> Task brief
Using the sailing blog passage, answer these short questions, and please mark your answers the same way.
(a) What three foods were cooked on the grill for lunch?
(b) What is the name of the boat belonging to Hugh and Kathy?
(c) At around what time was the cell phone call to Robert made?

> Text passage
● ● ●

Robert said good bye to us and took on the responsibility of mailing my post cards. He gave us a healthy shove as Jeff slipped C’est la Vie into reverse. She eased into the harbor and as cruised by the stationary yellow boat awaiting the race. I took over the helm as Jeff cleared the lines and put up the fenders. There are still limitations of my shoulder and coiling lines is a motion that is a bit agonizing. Another port to our stern, on to Wilmington!
I turned on the grill and cooked our dinner from Charleston. That’s right-potatoes, chicken and steak for lunch. Bud and Muriel found on their trip great circular metal skewers that I string red skinned potatoes and garlic cloves, drizzle with olive oil and speckle with salt and pepper. I have grilled potatoes a few times and its different each time.

We motored the whole way. The wind was on our nose at every turn. I took a video with my Ipod to prove it. We had clear skies and calm seas. It took us a little under 4 hours to get to our next dock. As it was in Charleston, 2 attempts were the call of the day. The first attempt ferried C'est la Vie into the dock not the slip Jeff was able to pivot off of it with nary a scratch. The next one was better. I got nervous as I was out of practice and did not quickly lash the line on the cleat so the side of the boat smeared along the rubrail of the dock. There were fenders on our boat and the dock so, no damage just an ugly black streak pronouncing the error in docking. Yuck. We would need some goof off pronto! We got all the lines secured and turned off the motor. Not a taxing day.
We hopped off the boat to meet some more of the Lovett’s friends, Hugh and Kathy on Joint Effort. They are the de facto dock masters of this area. They were not aboard their  boat. We will have to hail them later.
After lunch and a bit of a rest we received a phone call. It was the Lovetts and they brought along Carlie the dog! I ran up the dock to meet them. I spooked the little dog and she flinched and growled. I lowered my hands so she could sniff me and then she realized who I was and the tail was wagging and then off into spaz mode running in figure eights and if a dog could squeal that was the sound eminating from her body. It was good to be reunited with that little love.

Friday, July 30, 2010

Southport, NC

July 30 Southport FREE DOCK!
The Lovetts had made friends with a couple Robert and Kay aboard C-Life.  They lived close to the free dock and Jeff’s parents said to call them when we were close to see if the one free space was open.  So, At around 10 am I hopped on the cell phone to call up Robert.  Sure enough the dock was open.  We slipped into the basin and docked.  It was a good docking not our best but pretty good.   We had a chance to get all the dock lines arranged and this cute boy came over and asked us about fishing.  Then he asked us if this was our boat and if we had a tiny boat.  I told him that the thing that looked like a surfboard was our tiny boat.  He looked at me like I was crazy.  I told him that it unfolds into a boat.  He thought that sounded ok.  He told us how he traveled some with his grandparents on their boat C-life.  Ah, the connection.

● ● ●

> Available data
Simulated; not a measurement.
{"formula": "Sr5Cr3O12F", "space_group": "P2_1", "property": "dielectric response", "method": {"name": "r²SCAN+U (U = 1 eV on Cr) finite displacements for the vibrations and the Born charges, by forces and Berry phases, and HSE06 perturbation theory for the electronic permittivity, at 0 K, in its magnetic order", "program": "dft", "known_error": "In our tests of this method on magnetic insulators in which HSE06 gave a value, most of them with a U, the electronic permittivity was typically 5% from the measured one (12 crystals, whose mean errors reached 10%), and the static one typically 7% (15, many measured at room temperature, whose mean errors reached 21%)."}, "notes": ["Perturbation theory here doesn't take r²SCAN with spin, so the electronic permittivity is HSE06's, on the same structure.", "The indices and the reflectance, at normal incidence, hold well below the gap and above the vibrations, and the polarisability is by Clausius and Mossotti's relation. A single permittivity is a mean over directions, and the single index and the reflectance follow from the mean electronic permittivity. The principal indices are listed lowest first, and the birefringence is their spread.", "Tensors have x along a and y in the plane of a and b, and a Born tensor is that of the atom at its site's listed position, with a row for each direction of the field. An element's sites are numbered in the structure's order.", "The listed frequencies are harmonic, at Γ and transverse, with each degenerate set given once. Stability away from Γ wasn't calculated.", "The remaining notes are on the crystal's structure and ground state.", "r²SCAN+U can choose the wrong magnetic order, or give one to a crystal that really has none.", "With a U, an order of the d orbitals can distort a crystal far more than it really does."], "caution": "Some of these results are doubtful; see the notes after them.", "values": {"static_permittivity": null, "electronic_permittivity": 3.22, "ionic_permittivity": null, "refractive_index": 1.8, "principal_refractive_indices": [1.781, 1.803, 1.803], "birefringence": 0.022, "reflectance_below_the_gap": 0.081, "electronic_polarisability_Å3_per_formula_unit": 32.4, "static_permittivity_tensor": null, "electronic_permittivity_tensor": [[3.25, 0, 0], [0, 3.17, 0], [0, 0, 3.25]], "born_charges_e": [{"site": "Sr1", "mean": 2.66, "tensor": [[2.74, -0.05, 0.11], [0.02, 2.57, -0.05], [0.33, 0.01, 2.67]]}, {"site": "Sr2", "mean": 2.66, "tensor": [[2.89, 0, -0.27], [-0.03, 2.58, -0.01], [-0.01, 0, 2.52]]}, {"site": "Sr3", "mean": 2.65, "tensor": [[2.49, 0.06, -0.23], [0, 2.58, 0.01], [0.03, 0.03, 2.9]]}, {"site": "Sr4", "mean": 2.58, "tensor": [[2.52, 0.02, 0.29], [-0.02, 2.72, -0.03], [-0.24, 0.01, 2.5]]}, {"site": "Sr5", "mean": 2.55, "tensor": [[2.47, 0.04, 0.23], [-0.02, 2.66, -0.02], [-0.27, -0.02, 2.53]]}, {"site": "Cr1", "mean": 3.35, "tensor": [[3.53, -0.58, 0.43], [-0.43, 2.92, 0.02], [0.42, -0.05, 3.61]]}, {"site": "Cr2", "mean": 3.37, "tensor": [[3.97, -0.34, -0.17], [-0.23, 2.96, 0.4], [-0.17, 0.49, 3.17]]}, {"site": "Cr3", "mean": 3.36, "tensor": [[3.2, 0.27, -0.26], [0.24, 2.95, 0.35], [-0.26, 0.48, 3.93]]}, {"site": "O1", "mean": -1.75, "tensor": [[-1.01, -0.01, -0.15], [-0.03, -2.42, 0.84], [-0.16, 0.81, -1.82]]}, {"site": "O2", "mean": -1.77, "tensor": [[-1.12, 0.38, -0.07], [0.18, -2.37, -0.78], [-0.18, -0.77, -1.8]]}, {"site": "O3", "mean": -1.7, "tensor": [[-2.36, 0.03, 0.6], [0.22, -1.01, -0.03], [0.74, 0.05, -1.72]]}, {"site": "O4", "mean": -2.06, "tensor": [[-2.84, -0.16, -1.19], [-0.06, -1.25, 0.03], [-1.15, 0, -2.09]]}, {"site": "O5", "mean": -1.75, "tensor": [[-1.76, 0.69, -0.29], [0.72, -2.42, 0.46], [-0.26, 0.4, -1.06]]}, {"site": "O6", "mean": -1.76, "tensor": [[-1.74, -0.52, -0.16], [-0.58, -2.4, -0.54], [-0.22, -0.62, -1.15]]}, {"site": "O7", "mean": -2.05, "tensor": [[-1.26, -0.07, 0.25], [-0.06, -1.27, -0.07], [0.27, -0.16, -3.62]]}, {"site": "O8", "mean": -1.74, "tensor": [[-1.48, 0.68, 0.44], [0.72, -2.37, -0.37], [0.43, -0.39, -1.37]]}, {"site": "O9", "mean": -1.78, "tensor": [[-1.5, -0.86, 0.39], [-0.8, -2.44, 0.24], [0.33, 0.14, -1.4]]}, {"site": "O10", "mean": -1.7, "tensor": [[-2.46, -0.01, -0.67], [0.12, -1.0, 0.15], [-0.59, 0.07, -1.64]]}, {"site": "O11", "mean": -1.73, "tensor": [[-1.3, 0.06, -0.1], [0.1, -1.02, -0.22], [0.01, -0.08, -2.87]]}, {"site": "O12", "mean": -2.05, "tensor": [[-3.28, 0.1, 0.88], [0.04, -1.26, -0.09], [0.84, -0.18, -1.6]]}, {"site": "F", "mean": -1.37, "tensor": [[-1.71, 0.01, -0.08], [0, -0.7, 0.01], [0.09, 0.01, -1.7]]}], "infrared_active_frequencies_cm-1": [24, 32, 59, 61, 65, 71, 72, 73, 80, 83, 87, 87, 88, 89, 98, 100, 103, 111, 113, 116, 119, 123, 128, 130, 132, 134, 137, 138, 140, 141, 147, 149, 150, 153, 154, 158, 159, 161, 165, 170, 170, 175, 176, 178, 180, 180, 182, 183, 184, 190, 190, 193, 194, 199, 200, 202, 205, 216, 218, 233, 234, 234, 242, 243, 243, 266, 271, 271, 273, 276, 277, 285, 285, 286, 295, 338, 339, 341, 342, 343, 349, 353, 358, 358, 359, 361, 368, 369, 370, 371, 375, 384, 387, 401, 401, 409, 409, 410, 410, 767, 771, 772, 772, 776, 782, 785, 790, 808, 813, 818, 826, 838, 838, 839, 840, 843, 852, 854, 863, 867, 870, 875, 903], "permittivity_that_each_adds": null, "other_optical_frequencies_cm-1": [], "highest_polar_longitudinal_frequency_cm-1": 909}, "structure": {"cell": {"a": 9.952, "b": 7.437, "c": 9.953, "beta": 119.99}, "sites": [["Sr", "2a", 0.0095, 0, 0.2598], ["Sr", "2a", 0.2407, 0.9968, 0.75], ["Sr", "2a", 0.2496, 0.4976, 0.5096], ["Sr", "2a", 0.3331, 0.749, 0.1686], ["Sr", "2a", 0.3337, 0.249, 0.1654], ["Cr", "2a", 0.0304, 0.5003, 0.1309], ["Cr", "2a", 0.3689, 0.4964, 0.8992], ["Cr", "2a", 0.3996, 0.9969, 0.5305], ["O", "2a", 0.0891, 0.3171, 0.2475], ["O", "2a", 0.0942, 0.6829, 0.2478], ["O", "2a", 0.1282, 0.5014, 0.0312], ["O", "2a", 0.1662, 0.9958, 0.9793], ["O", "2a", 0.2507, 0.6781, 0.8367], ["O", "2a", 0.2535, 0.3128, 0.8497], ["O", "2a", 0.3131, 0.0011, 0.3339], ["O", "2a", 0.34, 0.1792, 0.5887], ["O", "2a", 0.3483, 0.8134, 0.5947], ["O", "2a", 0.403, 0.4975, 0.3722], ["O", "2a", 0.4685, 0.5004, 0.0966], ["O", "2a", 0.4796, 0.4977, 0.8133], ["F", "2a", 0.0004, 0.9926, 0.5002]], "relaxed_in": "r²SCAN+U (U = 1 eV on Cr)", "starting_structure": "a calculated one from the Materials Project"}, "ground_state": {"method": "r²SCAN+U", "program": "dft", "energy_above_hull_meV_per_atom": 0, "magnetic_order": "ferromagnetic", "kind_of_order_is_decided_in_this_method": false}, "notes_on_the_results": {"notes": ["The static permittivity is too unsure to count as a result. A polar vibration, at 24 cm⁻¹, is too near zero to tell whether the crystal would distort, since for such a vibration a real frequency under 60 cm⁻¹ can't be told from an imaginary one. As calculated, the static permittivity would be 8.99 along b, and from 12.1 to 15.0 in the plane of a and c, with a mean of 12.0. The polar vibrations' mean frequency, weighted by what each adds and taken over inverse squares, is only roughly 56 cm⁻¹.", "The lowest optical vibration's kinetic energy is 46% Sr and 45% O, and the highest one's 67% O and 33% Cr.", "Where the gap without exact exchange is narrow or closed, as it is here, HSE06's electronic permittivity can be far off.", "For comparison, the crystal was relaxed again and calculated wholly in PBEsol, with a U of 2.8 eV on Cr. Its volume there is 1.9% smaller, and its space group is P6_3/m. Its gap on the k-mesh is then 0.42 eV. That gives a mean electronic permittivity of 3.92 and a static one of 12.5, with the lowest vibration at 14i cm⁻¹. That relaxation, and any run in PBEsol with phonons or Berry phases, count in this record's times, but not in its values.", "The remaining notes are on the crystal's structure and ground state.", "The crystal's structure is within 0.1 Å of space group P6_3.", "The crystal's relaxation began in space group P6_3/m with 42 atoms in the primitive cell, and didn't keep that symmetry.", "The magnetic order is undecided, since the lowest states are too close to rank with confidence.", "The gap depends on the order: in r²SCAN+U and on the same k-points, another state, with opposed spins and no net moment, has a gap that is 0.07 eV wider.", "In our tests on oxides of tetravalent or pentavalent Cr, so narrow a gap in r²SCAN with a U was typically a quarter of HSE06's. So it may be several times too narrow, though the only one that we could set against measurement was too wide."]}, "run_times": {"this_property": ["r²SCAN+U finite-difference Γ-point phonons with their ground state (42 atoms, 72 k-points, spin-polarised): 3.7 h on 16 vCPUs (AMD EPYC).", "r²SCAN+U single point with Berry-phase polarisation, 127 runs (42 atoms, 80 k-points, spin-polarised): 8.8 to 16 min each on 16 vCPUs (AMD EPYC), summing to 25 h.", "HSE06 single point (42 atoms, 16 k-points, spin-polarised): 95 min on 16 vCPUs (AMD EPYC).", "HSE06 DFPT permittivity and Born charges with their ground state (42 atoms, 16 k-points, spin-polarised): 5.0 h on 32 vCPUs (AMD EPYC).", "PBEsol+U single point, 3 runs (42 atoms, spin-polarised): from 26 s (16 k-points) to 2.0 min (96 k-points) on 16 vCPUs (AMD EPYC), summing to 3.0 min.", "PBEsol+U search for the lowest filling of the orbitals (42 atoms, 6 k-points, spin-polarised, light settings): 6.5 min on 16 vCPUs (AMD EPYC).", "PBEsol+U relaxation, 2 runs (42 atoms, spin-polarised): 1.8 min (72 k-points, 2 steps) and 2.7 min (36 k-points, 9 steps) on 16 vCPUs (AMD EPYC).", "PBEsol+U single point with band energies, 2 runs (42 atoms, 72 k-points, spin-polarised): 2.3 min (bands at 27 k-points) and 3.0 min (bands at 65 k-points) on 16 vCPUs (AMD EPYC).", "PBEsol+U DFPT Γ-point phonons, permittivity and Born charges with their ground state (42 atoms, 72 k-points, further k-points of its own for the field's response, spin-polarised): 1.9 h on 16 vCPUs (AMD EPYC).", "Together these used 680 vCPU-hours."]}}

● ● ●

> Your response
(a) Potatoes, chicken and steak
(b) Joint Effort
(c) Around 10 am